> About this task
For the entries that follow, restate word for word the line containing "Te -16.227 -2.832 9.883", the line containing "Te -14.019 0.97 3.912", and every line that lies between them.

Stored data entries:
Te -16.218 2.746 11.847
Te -16.184 -4.955 11.874
Te -20.448 -4.746 11.868
Te -14.021 -1.058 11.875
Te -18.408 -1.047 11.887
Te -11.826 2.843 11.853

A periodic cell (PTe54, charge +1), relaxed in r2SCAN+rVV10:
55
Lattice="-13.4167 0 0 -6.7084 -11.6192 0 -6.7084 3.8731 11.8911" pbc="T T T"
Te -11.774 -4.998 0.01
Te -14.161 -8.79 0.055
P -16.443 -8.998 1.319
Te -7.764 -7.787 1.939
Te -12.275 -0.095 1.945
Te -3.291 -0.023 1.936
Te -9.972 -3.914 1.982
Te -5.588 -3.852 1.959
Te -14.397 -3.72 1.954
Te -7.679 -0.215 1.973
Te -12.089 -7.705 2.175
Te -16.518 -6.806 2.396
Te -9.494 -6.759 3.924
Te -16.218 -2.779 3.897
Te -7.34 -2.834 3.915
Te -9.473 0.874 3.887
Te -14.003 0.994 3.907
Te -5.049 0.957 3.925
Te -11.728 -2.922 3.952
Te -13.667 -6.675 4.148
Te -18.797 -6.527 4.065
Te -18.499 -8.735 5.906
Te -7.418 -5 5.94
Te -16.286 -4.878 5.926
Te -18.495 -1.151 5.932
Te -9.543 -1.155 5.944
Te -14.025 -1.088 5.927
Te -22.998 -8.931 5.951
Te -13.987 -8.854 6.021
Te -11.686 -5.054 5.996
Te -21.142 -7.853 7.875
Te -16.749 -7.639 7.871
Te -18.972 -3.869 7.946
Te -14.465 -3.859 7.907
Te -16.677 -0.027 7.911
Te -12.2 -0.022 7.895
Te -7.687 -0.034 7.904
Te -12.212 -7.767 8.012
Te -9.9 -3.898 7.984
Te -22.944 -6.839 9.824
Te -14.135 -6.706 9.834
Te -20.748 -2.761 9.82
Te -13.979 1.005 9.827
Te -9.519 1.089 9.771
Te -18.551 -6.699 9.861
Te -11.705 -2.948 9.91
Te -16.229 -2.831 9.854
Te -18.451 0.98 9.877
Te -25.194 -5.221 11.729
Te -9.54 -0.892 11.843
Te -11.794 2.766 11.838
Te -7.402 2.784 11.832
Te -16.297 -4.968 11.859
Te -14.042 -1.104 11.852
Te -16.249 2.665 11.875

A periodic cell (PTe54, charge +3), relaxed in r2SCAN+rVV10:
55
Lattice="-13.4167 0 0 -6.7084 -11.6192 0 -6.7084 3.8731 11.8911" pbc="T T T"
Te -9.492 -8.813 0.027
Te -5.34 -8.79 0.017
Te -7.326 -4.96 0.036
Te -11.785 -4.917 0.04
Te -2.874 -4.939 0.002
Te -5.026 -1.103 0.035
P -15.511 -9.656 0.365
Te -7.972 0.056 1.919
Te -16.931 -7.755 2.026
Te -7.75 -7.732 2.011
Te -5.504 -3.894 2.012
Te -14.484 -3.848 1.992
Te -10.003 -3.802 2.018
Te -12.336 -0.007 1.981
Te -3.206 -0.011 2.011
Te -11.939 -7.513 2.276
Te -9.548 -6.722 4.01
Te -18.589 -6.638 4.04
Te -13.997 -6.611 3.963
Te -7.246 -2.865 3.964
Te -16.249 -2.818 3.951
Te -11.833 -2.759 3.963
Te -14.051 1.045 3.96
Te -4.985 1.019 3.953
Te -9.722 1.07 4.05
Te -14.017 -8.778 5.884
Te -9.683 -1.143 5.925
Te -22.974 -8.915 6.013
Te -18.565 -8.858 5.979
Te -20.717 -4.926 6.014
Te -16.283 -4.948 5.955
Te -11.838 -4.904 5.985
Te -14.069 -1.094 5.969
Te -18.445 -1.05 5.958
Te -16.632 -7.867 7.876
Te -21.119 -7.808 7.918
Te -12.287 -7.735 7.902
Te -14.47 -3.865 7.932
Te -18.869 -3.793 7.92
Te -16.611 0.007 7.936
Te -12.242 -0.02 7.947
Te -7.81 -0.036 7.93
Te -10.081 -3.84 7.978
Te -20.709 -2.541 9.701
Te -23.039 -6.919 9.904
Te -18.326 -6.84 9.859
Te -14.044 -6.714 9.865
Te -16.227 -2.832 9.883
Te -11.858 -2.781 9.901
Te -18.465 1.04 9.888
Te -13.978 1.009 9.919
Te -9.586 1.028 9.928
Te -20.053 -4.71 11.735
Te -16.53 2.468 11.84
Te -7.38 2.769 11.887

A periodic cell (PTe54, atomic moments summing to 0.6 μB), relaxed in r2SCAN+rVV10:
55
Lattice="-13.4167 0 0 -6.7084 -11.6192 0 -6.7084 3.8731 11.8911" pbc="T T T"
Te -13.933 -8.758 0.004
Te -11.738 -4.968 0.004
P -16.6 -9.088 1.412
Te -14.436 -3.77 1.934
Te -12.33 -0.178 1.946
Te -3.292 -0.019 1.937
Te -7.738 -7.763 1.972
Te -9.965 -3.88 1.991
Te -5.589 -3.819 1.969
Te -7.678 -0.151 1.951
Te -12.018 -7.722 2.063
Te -16.579 -6.876 2.409
Te -9.575 0.914 3.802
Te -9.487 -6.721 3.938
Te -16.218 -2.809 3.9
Te -7.342 -2.781 3.928
Te -14.019 0.97 3.912
Te -5.029 0.999 3.924
Te -11.743 -2.911 3.957
Te -13.619 -6.674 4.073
Te -18.815 -6.496 4.096
Te -18.532 -8.719 5.91
Te -16.245 -4.905 5.92
Te -9.567 -1.157 5.945
Te -18.482 -1.105 5.933
Te -14.016 -1.098 5.939
Te -22.955 -8.87 5.955
Te -14.004 -8.885 5.962
Te -11.7 -5.077 6
Te -7.424 -4.929 5.969
Te -21.132 -7.785 7.907
Te -16.731 -7.684 7.872
Te -18.9 -3.871 7.914
Te -14.421 -3.875 7.913
Te -16.662 -0.003 7.911
Te -12.179 -0.021 7.891
Te -7.726 0.004 7.867
Te -12.262 -7.808 7.963
Te -9.932 -3.905 8.02
Te -14.169 -6.789 9.805
Te -16.198 -2.831 9.846
Te -13.966 1.021 9.822
Te -9.557 1.053 9.776
Te -22.937 -6.77 9.851
Te -18.518 -6.63 9.852
Te -20.621 -2.821 9.871
Te -18.444 1.009 9.868
Te -11.733 -3.034 9.976
Te -9.58 -0.977 11.835
Te -7.453 2.693 11.816
Te -11.809 2.819 11.841
Te -25.338 -5.313 11.853
Te -16.245 -4.955 11.862
Te -14.033 -1.068 11.865
Te -16.226 2.721 11.863

A periodic cell (PTe54, charge +2, atomic moments summing to 0.6 μB), relaxed in r2SCAN+rVV10:
55
Lattice="-13.4167 0 0 -6.7084 -11.6192 0 -6.7084 3.8731 11.8911" pbc="T T T"
Te -9.472 -8.8 0.036
Te -5.314 -8.822 0.008
Te -11.793 -4.892 0.03
Te -7.343 -4.942 0.044
Te -2.875 -4.943 0.016
Te -5.046 -1.093 0.037
P -15.409 -9.666 0.371
Te -16.88 -7.846 2.018
Te -7.714 -7.716 2.026
Te -14.489 -3.853 2
Te -5.527 -3.873 2.023
Te -10.004 -3.802 2.017
Te -12.321 -0.02 1.983
Te -7.946 0.016 1.966
Te -3.225 0 2.011
Te -11.924 -7.5 2.261
Te -5.011 1.047 3.944
Te -13.989 -6.652 3.966
Te -9.504 -6.69 4.019
Te -18.555 -6.624 4.011
Te -16.259 -2.835 3.955
Te -11.832 -2.799 3.97
Te -7.277 -2.821 3.976
Te -14.047 1.037 3.952
Te -9.703 1.031 4.044
Te -14.012 -8.801 5.897
Te -9.682 -1.158 5.931
Te -22.98 -8.907 5.992
Te -18.566 -8.831 5.953
Te -16.308 -4.975 5.952
Te -20.771 -4.897 6.03
Te -11.84 -4.936 5.995
Te -14.082 -1.093 5.971
Te -18.471 -1.035 5.95
Te -16.634 -7.869 7.872
Te -21.154 -7.789 7.901
Te -12.237 -7.74 7.928
Te -14.49 -3.872 7.935
Te -18.903 -3.786 7.909
Te -16.644 0.019 7.938
Te -12.265 -0.015 7.948
Te -7.801 -0.025 7.936
Te -10.075 -3.847 7.986
Te -20.709 -2.539 9.722
Te -23.082 -6.883 9.843
Te -18.331 -6.842 9.849
Te -14.046 -6.724 9.862
Te -16.23 -2.832 9.896
Te -11.86 -2.805 9.912
Te -18.509 1.047 9.863
Te -14 1.019 9.92
Te -9.593 1.021 9.934
Te -19.982 -4.697 11.74
Te -16.511 2.517 11.816
Te -7.379 2.774 11.887

A periodic cell (PTe54, charge +3), relaxed in r2SCAN+rVV10:
55
Lattice="-13.4167 0 0 -6.7084 -11.6192 0 -6.7084 3.8731 11.8911" pbc="T T T"
Te -9.406 -8.946 0.042
Te -5.099 -8.803 0.014
Te -7.303 -4.873 0.021
Te -2.908 -4.896 0.013
Te -5.064 -1.058 0.035
Te -14.146 -9.091 0.111
Te -11.874 -4.241 0.13
Te -12.335 -7.875 2.02
Te -16.74 -7.726 1.985
Te -7.678 -7.735 1.974
Te -5.495 -3.867 1.971
Te -14.654 -3.825 2.047
Te -12.215 0.037 1.987
Te -7.761 0.044 2.013
Te -3.257 0.018 2.021
Te -9.725 -3.707 2.159
Te -18.498 -6.689 3.946
Te -9.488 -6.711 3.935
Te -7.311 -2.832 3.946
Te -14.048 -6.745 3.998
Te -16.365 -2.783 3.994
Te -11.706 -2.675 3.956
Te -5.036 1.047 3.976
Te -13.984 1.082 3.95
Te -9.573 1.118 3.96
Te -14.123 -8.9 5.939
Te -22.906 -8.783 5.936
Te -16.3 -4.995 5.925
Te -14.025 -1.041 5.938
Te -18.513 -8.827 5.966
Te -20.745 -5.007 5.971
Te -11.782 -4.824 5.953
Te -18.494 -1.019 6.016
Te -9.57 -1.009 5.981
Te -14.333 -3.96 7.725
Te -18.818 -3.956 7.8
Te -21.109 -7.714 7.934
Te -16.695 -7.749 7.937
Te -12.234 -7.74 7.86
Te -16.656 0.049 7.922
Te -12.224 0.041 7.937
Te -10.028 -3.769 7.976
Te -7.816 0.075 7.968
Te -18.429 1.429 9.634
Te -22.905 -6.653 9.873
Te -18.436 -6.732 9.914
Te -13.987 -6.68 9.875
Te -16.147 -2.956 9.873
Te -20.572 -2.938 9.906
Te -11.809 -2.784 9.899
Te -13.981 1.104 9.88
Te -9.593 1.125 9.894
P -18.411 -2.743 11.314
Te -16.243 2.87 11.873
Te -7.335 2.876 11.873

A periodic cell (PTe54, charge +3), relaxed in r2SCAN+rVV10:
55
Lattice="-13.4167 0 0 -6.7084 -11.6192 0 -6.7084 3.8731 11.8911" pbc="T T T"
Te -9.593 -8.817 0.026
Te -5.13 -8.821 0.012
Te -11.817 -4.979 0.028
Te -0.733 -1.151 0.009
Te -7.548 -0.148 1.745
Te -16.686 -7.761 1.926
Te -5.544 -3.975 1.924
Te -12.36 -0.037 1.899
Te -12.22 -7.717 1.991
Te -7.839 -7.717 2.01
Te -14.456 -3.884 1.963
Te -10.014 -3.876 1.992
Te -3.316 0.043 2.043
Te -18.45 -6.525 3.75
Te -14 -6.652 3.913
Te -16.266 -2.873 3.903
Te -7.277 -2.901 3.936
Te -11.771 -2.845 3.946
Te -14.105 0.93 3.939
Te -9.28 1.098 3.856
Te -9.602 -6.673 3.952
Te -5.093 1.062 3.968
P -11.56 0.817 5.269
Te -16.27 -4.954 5.931
Te -7.343 -4.957 5.942
Te -9.338 -0.953 5.938
Te -9.637 -8.809 5.971
Te -13.989 -8.717 5.98
Te -11.799 -4.915 5.963
Te -14.286 -1.299 5.966
Te -5.115 -1.079 5.962
Te -18.529 -8.42 6.073
Te -18.928 -3.888 7.924
Te -14.503 -3.873 7.94
Te -10.004 -3.841 7.926
Te -12.447 -0.161 7.914
Te -16.752 -0.006 7.944
Te -21.305 -7.748 7.979
Te -12.21 -7.704 7.951
Te -7.609 0.092 7.987
Te -16.467 -7.646 8.106
Te -23.007 -6.691 9.925
Te -14.06 -6.697 9.886
Te -18.453 -6.612 9.886
Te -11.783 -2.858 9.883
Te -20.689 -2.832 9.883
Te -16.293 -2.832 9.891
Te -18.503 1.031 9.914
Te -14.112 0.993 9.929
Te -9.532 1.017 9.867
Te -20.718 -4.928 11.864
Te -14.146 -1.171 11.885
Te -9.551 -1.076 11.866
Te -16.266 2.765 11.882
Te -11.823 2.859 11.888

A periodic cell (PTe54, charge +2, atomic moments summing to 0.6 μB), relaxed in r2SCAN+rVV10:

> Answer to the problem
Te -16.227 -2.832 9.883
Te -11.858 -2.781 9.901
Te -18.465 1.04 9.888
Te -13.978 1.009 9.919
Te -9.586 1.028 9.928
Te -20.053 -4.71 11.735
Te -16.53 2.468 11.84
Te -7.38 2.769 11.887

A periodic cell (PTe54, atomic moments summing to 0.6 μB), relaxed in r2SCAN+rVV10:
55
Lattice="-13.4167 0 0 -6.7084 -11.6192 0 -6.7084 3.8731 11.8911" pbc="T T T"
Te -13.933 -8.758 0.004
Te -11.738 -4.968 0.004
P -16.6 -9.088 1.412
Te -14.436 -3.77 1.934
Te -12.33 -0.178 1.946
Te -3.292 -0.019 1.937
Te -7.738 -7.763 1.972
Te -9.965 -3.88 1.991
Te -5.589 -3.819 1.969
Te -7.678 -0.151 1.951
Te -12.018 -7.722 2.063
Te -16.579 -6.876 2.409
Te -9.575 0.914 3.802
Te -9.487 -6.721 3.938
Te -16.218 -2.809 3.9
Te -7.342 -2.781 3.928
Te -14.019 0.97 3.912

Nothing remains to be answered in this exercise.